In a half-arsed attempt at political correctness, Spearhead have asked exhibitors not to display cluster bombs at DSEi! According to UNICEF, more than 1000 children have been injured by cluster bomblets and other unexploded weapons since the ‘end’ of the war in Iraq. Of course, cluster bombs can still be bought at DSEi, just not displayed, and like everything else on sale there they will not be subject to UK export controls.
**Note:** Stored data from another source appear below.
Simulation summary

crystal; symmetry; system; theory; remark; result
tetragonal Ac2HfN2S2; I4/mmm; -; MN15-L; doubtful; hole mass (harmonic mean over directions) 0.386 m_e
tetragonal Pb3MgS4; P4/mmm; biaxial ε∥ = +2%, (001) plane; DFT (PBEsol); doubtful: the gap is so narrow that the bands may be inverted; hole mass (harmonic mean over directions) 0.105 m_e
trigonal MgNb2O6 (magnesium niobate); P-31m; with the lattice vectors of MgV2O6; HSE06 hybrid DFT; doubtful: two programs disagree under PBEsol; hole mass (harmonic mean over directions) 1.687 m_e
tetragonal K2PbF2I4; I4/mmm; -; DFT-LDA; -; hole mass (harmonic mean over directions) 0.807 m_e
monoclinic La4SnPbO10; P2/m; uniaxial strain ε = +3% along [010]; r²SCAN+rVV10; -; "hole mass (harmonic mean over directions) 1.876 m_e; energy relative to the unstrained cell 8.539 meV/atom; uniaxial stress, positive in tension 6.600 GPa"
rhombohedral CoIn2TiO6; R3; -; DFT (PBEsol); doubtful: the gap is so narrow that the bands may be inverted; hole mass (harmonic mean over directions) 4.529 m_e
rhombohedral AuAlSe2; R-3m; -; MS2; -; hole mass (harmonic mean over directions) 0.530 m_e
trigonal MgHgCdS3; P3m1; -; DFT (PBEsol); -; hole mass (harmonic mean over directions) 0.323 m_e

{"compound": "palmierite-type Ba₃Nb₂O₈", "space_group": "R-3m, No. 166", "system": "under uniaxial strain of +4.5% in the [1-100] direction", "method": "r2SCAN", "remark": "doubtful", "distance from barium to the closest atom in its first coordination shell [Å]": 2.555}
{"compound": "BaNi₂As₂", "space_group": "C2/m, No. 12", "system": "(001) plane strained biaxially by +2.4%", "method": "PBEsol", "remark": "doubtful", "distance from barium to the closest atom in its first coordination shell [Å]": 3.423}
{"compound": "BaSrTi2O6", "space_group": "Pm", "method": "PBE", "distance from barium to the closest atom in its first coordination shell [Å]": 2.785, "maximum distance from Ba to its first-shell neighbors [Å]": 3.024}
{"compound": "orthorhombic barium orthosilicate", "space_group": "Pnma, No. 62", "system": "(010) plane strained biaxially by +1.5%", "method": "PBEsol", "remark": "doubtful", "distance from barium to the closest atom in its first coordination shell [Å]": 2.635}
{"compound": "Ba2ZrTiO6", "space_group": "Amm2", "method": "PBE", "remark": "doubtful", "distance from barium to the closest atom in its first coordination shell [Å]": 2.827}
{"compound": "rhombohedral BaTiO3", "space_group": "R3m", "system": "at 12 GPa", "method": "PBE", "remark": "doubtful", "distance from barium to the closest atom in its first coordination shell [Å]": 2.762}
{"compound": "BaSrIrO4", "space_group": "I4mm", "method": "PBEsol", "remark": "doubtful", "distance from barium to the closest atom in its first coordination shell [Å]": 2.508, "maximum distance from Ba to its first-shell neighbors [Å]": 2.832}
{"compound": "Ba₂HfS₄", "space_group": "I4/mmm, No. 139", "system": "(100) plane strained biaxially by -0.75%", "method": "PBE", "remark": "doubtful", "distance from barium to the closest atom in its first coordination shell [Å]": 3.054}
{"compound": "Be4Si2O7(OH)2", "space_group": "No. 44", "method": "DD-r2SCANH", "theoretical energy band gap [eV]": 9.52}
{"compound": "SrAl2C2", "space_group": "No. 164", "method": "HSE", "theoretical energy band gap [eV]": 1.13}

In the run up to DSEi activist groups have been targeting exhibiting UK companies, such as Fluent in Sheffield and Cambridge Consultants. Two weeks ago Spearhead’s head office in New Malden was occupied, and on Monday protesters – bound together by arm tubes – blockaded the gates to the ExCel Centre for five hours, preventing tanks being delivered to the exhibition. Police used cutting equipment to remove the tubes and a number of people were arrested under charges of obstructing the highway.

The police have promised to treat demonstrators “in the same sort of way as the May Day riots” and have been issued blanket stop and search laws under the Terrorism Act 2000. That’s obviously because people protesting about weapons that kill and maim are just bloody terrorists that need to be stamped on – whereas those poor souls trying to earn an honest living by selling weapons that kill and maim – well, they need all the love, affection and money we can throw at ’em.